§ **DOCUMENT PASSAGE**
Tunisia: Family of detained Ennahda figure Said Ferjani condemns lack of ‘law or due process’ under President Saied

The family of detained Tunisian opposition figure Said Ferjani has condemned the 'lack of law and due process' in the country amid President Kais Saied's crackdown on protesters.
3 min read
01 March, 2023
Ferjani returned to Tunisia from exile in London, and was elected as an MP for Ennahda [source: Getty]

The children of prominent Tunisian opposition figure Said Ferjani said there was "no law or due process" under President Kais Saied as they anxiously awaited news following their father’s arrest. 

Ferjani, a senior member of the Ennahda party, was detained this week amid successive rounds of questioning both before and during his imprisonment. 

The 68-year-old has been "asked everything" about his life since the 2011 Arab Spring, but no clear or evidence-based charges have been launched again him, the family told The New Arab. 

Ferjani’s arrest comes amid a crackdown on Tunisia’s opposition after Saied suspended parliament and sacked the prime minister in 2021 in a move labelled as a "coup".

Since then Saied has assumed near-dictatorial powers, instituting a new authoritarian constitution, curtailing the powers of the judiciary, and imprisoning scores of political opponents. 

"The chaos is what’s problematic," Seifeddine Ferjani, Said's son, told The New Arab. 

"There is no administrative rationality under Kais. It has nothing to do with the law and due process."  

Ferjani said "conspiracies" on social media were being used to concoct fabricated charges against his father, adding that "nothing being spread was true".  

He said there were rumours the 68-year-old recently tried to flee to Algeria or Libya, but in actuality, he was attending his brother's funeral in Tunisia. 

Photos shared by Seifeddine Ferjani show Facebook posts relating to allegations of his father’s involvement in incitement, bribes and threats.

§ **TASK ITEM**
List every country that the article on Said Ferjani's detention mentions by name, giving each one once.

§ **GIVEN ENTRIES**
First-principles data

PW91 run on AlN (space group F-43m) finished: static ε_r = 9; vs lab value: AlN (F-43m): static permittivity = 8.07 (film, from the ellipsometric dielectric function)
DFT (PBEsol) run on ordered In0.5GaAl0.5O3 (space group R3, no. 146), (0001)-plane biaxial strain: +2.4% finished: static ε_r = 16
DFT (PBE) run on SnGe2Si3N8 (space group Pm), -2% uniaxial strain along [001] finished: static ε_r = 10
DFT (PBEsol) run on ilmenite-type zinc metatitanate (space group R-3, no. 148) finished: static ε_r = 25; vs lab value: static permittivity = 19 (microwave dielectric resonator)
DFT results

formula  space group  case  method  remark  result
baddeleyite-type hafnia  -  interstitial O (Oᵢ), net spin 1 μB at charge -1 and 0 μB at charge -2  DFT-r2SCAN  one charge is never the lowest (negative U)  offset ΔQ of the potential energy curve minima for charge states -1 and -2 4.23 amu^½ Å; maximum displacement of any atom between the q = -1 and q = -2 geometries 0.37 angstrom
diamond cubic silicon  Fd3̄m  pair made of a substitutional S impurity and an interstitial C atom (S_Si–Cᵢ), net spin 1 μB at charge +1 and 0 μB at charge 0  DFT-HSE06  the same atoms are lower as another defect  offset ΔQ of the potential energy curve minima for charge states +1 and 0 0.96 amu^½ Å; maximum displacement of any atom between the q = +1 and q = 0 geometries 0.07 angstrom
beta-silicon nitride  -  Sb on the Si site (SbSi), net spin 0 μB at charge -1 and 1 μB at charge -2  DFT-HSE06  it has rearranged away from the named sites  offset ΔQ of the potential energy curve minima for charge states -1 and -2 2.35 amu^½ Å; maximum displacement of any atom between the q = -1 and q = -2 geometries 0.18 angstrom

§ **EXERCISE ANSWER**
The countries named are Tunisia, Algeria and Libya.